◆ Instructions for the task
A bare number is the only acceptable answer: how many lines of these entries include "ultrathin"?

##### Dataset extract

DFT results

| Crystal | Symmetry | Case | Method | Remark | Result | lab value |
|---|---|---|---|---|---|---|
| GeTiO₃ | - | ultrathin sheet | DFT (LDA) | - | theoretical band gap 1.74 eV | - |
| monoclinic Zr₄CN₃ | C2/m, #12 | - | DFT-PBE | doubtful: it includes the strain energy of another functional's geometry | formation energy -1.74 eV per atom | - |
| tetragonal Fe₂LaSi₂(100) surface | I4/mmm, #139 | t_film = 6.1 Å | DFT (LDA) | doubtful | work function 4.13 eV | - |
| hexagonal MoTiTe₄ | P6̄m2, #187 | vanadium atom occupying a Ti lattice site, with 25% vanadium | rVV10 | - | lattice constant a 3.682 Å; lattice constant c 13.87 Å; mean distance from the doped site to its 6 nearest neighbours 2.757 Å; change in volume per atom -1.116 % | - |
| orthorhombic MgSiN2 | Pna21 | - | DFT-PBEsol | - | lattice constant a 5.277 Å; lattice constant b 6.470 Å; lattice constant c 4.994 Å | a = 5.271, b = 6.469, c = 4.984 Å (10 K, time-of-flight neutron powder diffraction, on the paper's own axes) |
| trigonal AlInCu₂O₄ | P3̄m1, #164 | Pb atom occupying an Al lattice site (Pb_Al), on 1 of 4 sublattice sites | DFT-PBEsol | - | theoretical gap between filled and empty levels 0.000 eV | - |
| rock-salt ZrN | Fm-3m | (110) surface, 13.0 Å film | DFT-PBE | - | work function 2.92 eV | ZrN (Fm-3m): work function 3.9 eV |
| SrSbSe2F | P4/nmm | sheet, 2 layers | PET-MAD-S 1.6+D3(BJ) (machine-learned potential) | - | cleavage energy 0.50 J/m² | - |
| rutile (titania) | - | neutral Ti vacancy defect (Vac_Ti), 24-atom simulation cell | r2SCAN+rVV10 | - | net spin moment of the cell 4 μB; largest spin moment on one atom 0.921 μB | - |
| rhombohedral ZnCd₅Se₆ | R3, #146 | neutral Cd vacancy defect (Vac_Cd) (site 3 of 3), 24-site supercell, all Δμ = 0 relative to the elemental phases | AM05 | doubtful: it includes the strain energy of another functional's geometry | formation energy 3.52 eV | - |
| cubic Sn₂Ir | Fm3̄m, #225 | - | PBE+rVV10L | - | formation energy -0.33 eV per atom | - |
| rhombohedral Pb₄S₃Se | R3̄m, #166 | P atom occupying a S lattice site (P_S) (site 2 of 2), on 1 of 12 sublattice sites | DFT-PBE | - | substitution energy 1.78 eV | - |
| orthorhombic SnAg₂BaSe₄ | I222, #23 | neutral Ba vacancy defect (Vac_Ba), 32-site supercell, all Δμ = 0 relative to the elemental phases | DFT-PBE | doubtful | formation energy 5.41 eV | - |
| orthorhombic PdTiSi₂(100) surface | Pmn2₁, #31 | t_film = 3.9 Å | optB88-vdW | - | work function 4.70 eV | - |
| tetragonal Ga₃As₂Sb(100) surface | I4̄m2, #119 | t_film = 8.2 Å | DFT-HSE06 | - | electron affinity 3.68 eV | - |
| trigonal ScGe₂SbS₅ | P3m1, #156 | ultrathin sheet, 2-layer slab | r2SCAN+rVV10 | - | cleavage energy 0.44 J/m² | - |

##########

◆ Task answer
2